What you need to do
Where the records below reach the line containing "We ran SevenNet-l3i5 (machine-learned potential) on CuAlF6", start transcribing, and end with the line containing "We ran r2SCAN+D3(BJ)-ATM", exactly and with nothing else added.

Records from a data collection
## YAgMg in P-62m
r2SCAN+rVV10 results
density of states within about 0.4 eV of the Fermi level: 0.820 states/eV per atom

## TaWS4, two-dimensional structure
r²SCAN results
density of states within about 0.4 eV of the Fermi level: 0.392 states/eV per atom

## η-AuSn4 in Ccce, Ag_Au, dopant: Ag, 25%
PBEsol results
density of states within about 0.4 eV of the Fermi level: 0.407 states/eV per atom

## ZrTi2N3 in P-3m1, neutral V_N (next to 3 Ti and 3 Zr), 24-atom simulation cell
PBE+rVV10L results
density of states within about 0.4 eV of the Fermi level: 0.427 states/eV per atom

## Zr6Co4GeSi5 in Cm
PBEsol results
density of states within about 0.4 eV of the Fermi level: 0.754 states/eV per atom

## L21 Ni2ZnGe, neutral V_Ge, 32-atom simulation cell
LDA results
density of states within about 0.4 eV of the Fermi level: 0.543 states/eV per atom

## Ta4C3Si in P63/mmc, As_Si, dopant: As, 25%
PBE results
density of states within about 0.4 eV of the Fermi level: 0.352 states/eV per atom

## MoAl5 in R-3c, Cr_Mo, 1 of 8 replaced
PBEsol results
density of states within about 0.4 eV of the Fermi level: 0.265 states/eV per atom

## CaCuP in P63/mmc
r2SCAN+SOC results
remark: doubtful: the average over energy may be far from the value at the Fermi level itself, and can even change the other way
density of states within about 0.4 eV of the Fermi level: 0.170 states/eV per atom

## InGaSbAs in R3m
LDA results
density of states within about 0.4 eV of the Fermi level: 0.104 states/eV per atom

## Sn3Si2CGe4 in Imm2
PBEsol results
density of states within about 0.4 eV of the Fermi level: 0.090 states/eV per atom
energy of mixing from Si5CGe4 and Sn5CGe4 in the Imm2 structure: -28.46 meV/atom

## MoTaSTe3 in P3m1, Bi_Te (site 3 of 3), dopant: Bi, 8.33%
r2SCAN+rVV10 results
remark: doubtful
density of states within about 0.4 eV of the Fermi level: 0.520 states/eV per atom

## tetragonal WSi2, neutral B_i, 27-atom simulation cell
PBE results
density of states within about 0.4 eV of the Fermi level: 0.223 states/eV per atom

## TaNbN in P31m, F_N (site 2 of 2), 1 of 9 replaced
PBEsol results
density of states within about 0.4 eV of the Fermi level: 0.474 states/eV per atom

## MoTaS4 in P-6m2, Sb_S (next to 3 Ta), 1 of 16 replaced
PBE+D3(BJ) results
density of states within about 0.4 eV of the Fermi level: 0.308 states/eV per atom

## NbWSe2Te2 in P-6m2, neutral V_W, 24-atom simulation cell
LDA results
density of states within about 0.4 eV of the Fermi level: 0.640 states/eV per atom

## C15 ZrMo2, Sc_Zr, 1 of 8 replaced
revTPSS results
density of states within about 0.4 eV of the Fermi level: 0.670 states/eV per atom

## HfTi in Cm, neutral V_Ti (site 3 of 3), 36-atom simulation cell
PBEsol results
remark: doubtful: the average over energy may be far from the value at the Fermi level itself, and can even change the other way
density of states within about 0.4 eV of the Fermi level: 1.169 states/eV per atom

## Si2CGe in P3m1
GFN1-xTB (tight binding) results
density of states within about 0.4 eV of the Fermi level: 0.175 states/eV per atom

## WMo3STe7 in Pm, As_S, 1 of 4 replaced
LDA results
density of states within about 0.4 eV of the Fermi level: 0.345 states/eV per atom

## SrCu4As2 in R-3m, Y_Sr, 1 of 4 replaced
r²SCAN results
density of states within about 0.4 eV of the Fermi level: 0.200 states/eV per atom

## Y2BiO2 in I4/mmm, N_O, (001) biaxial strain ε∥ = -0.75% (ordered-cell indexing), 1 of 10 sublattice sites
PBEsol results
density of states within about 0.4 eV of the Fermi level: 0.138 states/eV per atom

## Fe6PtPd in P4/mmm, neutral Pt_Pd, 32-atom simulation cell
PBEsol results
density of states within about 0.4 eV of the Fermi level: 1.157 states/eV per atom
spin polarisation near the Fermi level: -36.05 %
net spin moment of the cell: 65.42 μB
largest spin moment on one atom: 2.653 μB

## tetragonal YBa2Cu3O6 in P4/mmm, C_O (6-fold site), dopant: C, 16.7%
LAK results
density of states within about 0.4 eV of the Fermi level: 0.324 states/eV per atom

* * *

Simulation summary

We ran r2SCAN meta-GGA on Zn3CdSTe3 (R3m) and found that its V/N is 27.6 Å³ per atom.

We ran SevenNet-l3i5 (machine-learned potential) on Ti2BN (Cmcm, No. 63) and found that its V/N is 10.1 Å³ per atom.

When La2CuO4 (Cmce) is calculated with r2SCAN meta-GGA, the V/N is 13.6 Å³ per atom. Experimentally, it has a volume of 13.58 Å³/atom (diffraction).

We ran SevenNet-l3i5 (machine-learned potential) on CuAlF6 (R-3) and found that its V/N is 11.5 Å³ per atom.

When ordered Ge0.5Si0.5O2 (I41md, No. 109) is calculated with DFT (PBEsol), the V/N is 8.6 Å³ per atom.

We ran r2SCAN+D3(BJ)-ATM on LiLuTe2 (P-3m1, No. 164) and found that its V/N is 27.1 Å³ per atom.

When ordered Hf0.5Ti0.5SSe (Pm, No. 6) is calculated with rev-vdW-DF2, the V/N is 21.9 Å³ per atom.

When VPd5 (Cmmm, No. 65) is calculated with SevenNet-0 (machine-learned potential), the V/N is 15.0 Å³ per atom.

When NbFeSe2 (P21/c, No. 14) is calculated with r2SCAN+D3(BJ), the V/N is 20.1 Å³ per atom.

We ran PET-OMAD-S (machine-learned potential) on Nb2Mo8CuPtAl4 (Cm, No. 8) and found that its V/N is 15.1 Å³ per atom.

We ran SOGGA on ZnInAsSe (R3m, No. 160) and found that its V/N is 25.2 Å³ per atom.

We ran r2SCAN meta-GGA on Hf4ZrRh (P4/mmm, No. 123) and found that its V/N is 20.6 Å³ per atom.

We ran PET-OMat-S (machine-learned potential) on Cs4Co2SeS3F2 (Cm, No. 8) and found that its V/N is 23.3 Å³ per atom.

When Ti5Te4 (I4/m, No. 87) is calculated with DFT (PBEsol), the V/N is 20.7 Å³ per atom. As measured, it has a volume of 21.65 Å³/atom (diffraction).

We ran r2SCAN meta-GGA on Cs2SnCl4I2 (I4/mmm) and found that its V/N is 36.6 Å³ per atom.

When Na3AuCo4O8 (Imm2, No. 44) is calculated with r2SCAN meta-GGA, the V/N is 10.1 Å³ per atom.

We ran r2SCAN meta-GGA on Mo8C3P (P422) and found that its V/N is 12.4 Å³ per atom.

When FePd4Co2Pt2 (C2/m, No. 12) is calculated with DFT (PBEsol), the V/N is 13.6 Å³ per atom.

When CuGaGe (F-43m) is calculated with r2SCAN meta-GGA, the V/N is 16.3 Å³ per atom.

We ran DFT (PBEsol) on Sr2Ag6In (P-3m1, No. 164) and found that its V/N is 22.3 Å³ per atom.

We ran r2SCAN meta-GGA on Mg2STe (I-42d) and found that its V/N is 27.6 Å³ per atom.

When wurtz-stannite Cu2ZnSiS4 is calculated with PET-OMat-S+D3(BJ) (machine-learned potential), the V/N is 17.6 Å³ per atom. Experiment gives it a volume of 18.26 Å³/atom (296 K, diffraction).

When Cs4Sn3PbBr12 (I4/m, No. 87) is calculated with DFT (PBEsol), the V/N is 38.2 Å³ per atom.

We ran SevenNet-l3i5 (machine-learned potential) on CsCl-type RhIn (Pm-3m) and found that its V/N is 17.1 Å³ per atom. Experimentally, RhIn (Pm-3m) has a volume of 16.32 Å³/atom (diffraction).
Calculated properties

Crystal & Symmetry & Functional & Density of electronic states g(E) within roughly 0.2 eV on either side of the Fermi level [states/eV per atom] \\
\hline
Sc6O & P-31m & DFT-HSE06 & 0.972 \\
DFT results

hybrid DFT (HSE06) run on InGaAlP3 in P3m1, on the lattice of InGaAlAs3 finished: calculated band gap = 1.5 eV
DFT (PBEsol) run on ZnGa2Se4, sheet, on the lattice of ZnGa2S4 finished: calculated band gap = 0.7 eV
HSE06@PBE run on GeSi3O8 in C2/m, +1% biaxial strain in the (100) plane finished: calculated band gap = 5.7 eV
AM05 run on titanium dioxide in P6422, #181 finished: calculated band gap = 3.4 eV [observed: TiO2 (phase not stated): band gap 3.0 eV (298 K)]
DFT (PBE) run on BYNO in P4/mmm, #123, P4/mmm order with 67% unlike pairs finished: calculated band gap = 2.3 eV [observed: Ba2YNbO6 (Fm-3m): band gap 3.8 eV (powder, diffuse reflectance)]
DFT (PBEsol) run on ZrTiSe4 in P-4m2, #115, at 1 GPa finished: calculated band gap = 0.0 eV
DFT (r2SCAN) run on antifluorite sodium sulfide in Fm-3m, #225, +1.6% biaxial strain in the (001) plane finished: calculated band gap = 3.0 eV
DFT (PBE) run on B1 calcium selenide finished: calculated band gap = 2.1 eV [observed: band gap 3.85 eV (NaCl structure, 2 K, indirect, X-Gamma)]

Output of the task
We ran SevenNet-l3i5 (machine-learned potential) on CuAlF6 (R-3) and found that its V/N is 11.5 Å³ per atom.

When ordered Ge0.5Si0.5O2 (I41md, No. 109) is calculated with DFT (PBEsol), the V/N is 8.6 Å³ per atom.

We ran r2SCAN+D3(BJ)-ATM on LiLuTe2 (P-3m1, No. 164) and found that its V/N is 27.1 Å³ per atom.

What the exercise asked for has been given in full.